* About this exercise:
Use the forum thread on VM splits below to answer these questions.
1. Which distribution is named in the comment titled "Distributions are the key"?
2. How much RAM does the audience targeted by the "1GB lowmem patch" have?
3. Which split does Mark Lord use on his own 2GB machine, and is HIGHMEM enabled or disabled there?

* Selected extract:
January 13, 2006 - 10:34pm
Anonymous (not verified)

ck-sources has this option already.
http://members.optusnet.com.au/ckolivas/kernel/

Huh?

January 13, 2006 - 10:37pm
Anonymous (not verified)

Ingo: "...make it _ALOT_ more clear that mere mortals should not touch this option!"

Jens: "For the "typical" case of 1GB machine, using the _OPT setting to just move the offset slightly is a really good choice as it only removes a little bit of the user address range."

Huh? So lets say I buy a 1GB machine tomorrow, and install my GNOME desktop with all the average desktop apps on it. Should I go with the default or change the VM split per this patch? What are the performance numbers? What is the implication of a "slightly smaller" user address range?

Distributions are the key

January 13, 2006 - 11:57pm
Anonymous (not verified)

This option is great yes but distributions like SuSE are not going to use it. Why, because they have to take into account for machines with more memory. Any chance we can have features that they WILL use because they don't use Preemption/4Kstacks as it is. Us desktop users need more help here.

Why, because they have to tak

January 14, 2006 - 6:48am

Why, because they have to take into account for machines with more memory
Changing the memory split doesn't mean you have to disable highmem. You can have a 1/3 2/2 or 3/1 split and still enable highmem. It just changes the amount of lowmem you have. My 1GB lowmem patch disables the highmem option simply because the audience I'm targetting has 1GB ram and wants to get all their memory available without enabling highmem.

VMSPLIT comments from -mm commit

January 18, 2006 - 12:03am
Mark Lord (not verified)

Here (below) are the supplementary comments I gave Andrew for the code submit to -mm. On my own 2GB machine, I use the 2GB:2GB split with HIGHMEM disabled, which gives optimal performance for me. These options are most useful for personal machines, not servers: on large servers, database s/w sometimes needs a large virtual address space to avoid cumulative memory fragmentation over time -- so best to leave it with the 3GB default split.

-ml

- - - - - - -

Enable selection of different user/kernel VM splits for i386, including an optimized mode for 1GB physical RAM, which gives the kernel a direct (non HIGHMEM) mapping to the entire 1GB rather than just the first 896MB.

There is a similarly a similarly optimized mode for machines with exactly 2GB of physical RAM.

* The data:
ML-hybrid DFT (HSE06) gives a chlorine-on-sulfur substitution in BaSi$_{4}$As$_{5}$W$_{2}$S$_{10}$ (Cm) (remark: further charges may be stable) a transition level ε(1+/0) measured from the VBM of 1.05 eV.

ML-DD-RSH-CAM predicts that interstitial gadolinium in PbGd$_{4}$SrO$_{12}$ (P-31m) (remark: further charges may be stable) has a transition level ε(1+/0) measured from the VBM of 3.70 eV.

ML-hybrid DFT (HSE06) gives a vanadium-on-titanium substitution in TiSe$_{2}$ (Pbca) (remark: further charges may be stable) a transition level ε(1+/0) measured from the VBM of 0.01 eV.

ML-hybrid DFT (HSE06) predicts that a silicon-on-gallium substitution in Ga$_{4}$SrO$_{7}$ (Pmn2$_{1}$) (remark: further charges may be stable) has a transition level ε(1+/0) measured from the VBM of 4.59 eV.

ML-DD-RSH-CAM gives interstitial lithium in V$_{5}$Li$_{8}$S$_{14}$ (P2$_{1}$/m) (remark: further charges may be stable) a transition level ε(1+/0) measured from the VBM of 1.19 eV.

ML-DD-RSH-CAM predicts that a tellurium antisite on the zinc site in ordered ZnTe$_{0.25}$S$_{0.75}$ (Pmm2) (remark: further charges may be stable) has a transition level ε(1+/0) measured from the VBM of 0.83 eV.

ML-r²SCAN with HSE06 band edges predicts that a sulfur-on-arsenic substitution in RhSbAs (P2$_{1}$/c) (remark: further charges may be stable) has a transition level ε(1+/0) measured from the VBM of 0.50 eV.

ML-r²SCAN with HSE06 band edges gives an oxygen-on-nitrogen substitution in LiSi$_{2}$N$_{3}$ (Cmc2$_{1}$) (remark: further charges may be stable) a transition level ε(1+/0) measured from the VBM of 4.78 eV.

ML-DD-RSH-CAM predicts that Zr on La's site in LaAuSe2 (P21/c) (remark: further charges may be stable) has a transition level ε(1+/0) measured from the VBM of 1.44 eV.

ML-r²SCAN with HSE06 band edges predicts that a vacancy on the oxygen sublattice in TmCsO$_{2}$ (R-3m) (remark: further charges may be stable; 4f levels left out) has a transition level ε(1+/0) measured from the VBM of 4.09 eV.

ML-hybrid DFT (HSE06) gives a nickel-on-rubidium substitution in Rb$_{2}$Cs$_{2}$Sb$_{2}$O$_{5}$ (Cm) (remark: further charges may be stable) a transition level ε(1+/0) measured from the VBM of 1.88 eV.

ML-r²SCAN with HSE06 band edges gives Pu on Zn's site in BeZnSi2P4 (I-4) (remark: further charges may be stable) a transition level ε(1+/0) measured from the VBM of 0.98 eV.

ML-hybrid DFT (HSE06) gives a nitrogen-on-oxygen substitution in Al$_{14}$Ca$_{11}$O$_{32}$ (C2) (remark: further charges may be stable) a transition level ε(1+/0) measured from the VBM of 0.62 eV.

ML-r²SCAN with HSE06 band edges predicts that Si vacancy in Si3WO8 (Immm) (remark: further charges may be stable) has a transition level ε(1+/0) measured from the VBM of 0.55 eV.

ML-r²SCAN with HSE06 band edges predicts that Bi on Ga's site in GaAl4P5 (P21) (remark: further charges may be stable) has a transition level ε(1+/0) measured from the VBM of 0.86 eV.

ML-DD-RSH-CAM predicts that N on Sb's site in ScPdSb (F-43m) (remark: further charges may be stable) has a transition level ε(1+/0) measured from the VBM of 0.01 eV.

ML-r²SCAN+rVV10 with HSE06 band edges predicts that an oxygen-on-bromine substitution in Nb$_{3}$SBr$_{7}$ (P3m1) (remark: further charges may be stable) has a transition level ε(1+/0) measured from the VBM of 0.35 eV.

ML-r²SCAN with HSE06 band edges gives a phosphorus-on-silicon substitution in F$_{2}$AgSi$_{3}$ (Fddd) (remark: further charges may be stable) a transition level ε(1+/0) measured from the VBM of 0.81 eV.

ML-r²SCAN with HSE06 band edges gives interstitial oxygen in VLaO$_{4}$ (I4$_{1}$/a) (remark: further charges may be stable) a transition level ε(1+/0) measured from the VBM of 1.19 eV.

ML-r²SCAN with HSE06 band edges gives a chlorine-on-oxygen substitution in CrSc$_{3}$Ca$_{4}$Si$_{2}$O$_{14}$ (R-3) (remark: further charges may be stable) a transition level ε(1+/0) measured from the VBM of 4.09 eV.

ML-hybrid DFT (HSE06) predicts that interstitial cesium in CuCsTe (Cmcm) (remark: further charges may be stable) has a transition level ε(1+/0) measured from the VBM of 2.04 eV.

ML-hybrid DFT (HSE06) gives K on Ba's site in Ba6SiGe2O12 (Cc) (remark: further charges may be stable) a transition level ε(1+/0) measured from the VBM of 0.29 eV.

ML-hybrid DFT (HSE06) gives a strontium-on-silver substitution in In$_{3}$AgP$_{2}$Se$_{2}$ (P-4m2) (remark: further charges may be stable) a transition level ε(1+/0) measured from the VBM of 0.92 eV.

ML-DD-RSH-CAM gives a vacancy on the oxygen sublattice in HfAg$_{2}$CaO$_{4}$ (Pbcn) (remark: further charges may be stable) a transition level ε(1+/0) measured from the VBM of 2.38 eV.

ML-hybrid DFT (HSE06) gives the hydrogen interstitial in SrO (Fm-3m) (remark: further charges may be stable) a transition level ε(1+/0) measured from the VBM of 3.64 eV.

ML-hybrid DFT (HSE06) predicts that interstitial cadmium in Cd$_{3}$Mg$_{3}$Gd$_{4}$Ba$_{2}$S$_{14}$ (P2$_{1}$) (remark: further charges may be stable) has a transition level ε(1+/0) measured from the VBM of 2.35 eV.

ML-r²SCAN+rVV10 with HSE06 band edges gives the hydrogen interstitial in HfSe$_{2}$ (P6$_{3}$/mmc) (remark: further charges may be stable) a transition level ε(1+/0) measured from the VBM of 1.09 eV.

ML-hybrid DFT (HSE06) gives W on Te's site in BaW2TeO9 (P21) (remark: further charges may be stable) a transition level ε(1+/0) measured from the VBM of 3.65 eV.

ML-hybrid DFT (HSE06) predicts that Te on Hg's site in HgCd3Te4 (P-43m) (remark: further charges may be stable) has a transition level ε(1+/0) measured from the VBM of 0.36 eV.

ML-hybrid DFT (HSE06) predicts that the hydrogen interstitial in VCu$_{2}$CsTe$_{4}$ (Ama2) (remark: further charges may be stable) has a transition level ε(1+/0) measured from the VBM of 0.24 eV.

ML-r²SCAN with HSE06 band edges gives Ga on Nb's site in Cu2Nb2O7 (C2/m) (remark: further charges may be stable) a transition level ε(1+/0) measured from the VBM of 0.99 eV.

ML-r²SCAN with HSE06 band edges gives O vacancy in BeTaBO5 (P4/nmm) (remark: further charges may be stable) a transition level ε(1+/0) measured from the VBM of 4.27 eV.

* Response to this exercise:
1. The distribution named in that comment is SuSE.
2. The targeted audience has 1GB of RAM.
3. Mark Lord uses the 2GB:2GB split, with HIGHMEM disabled.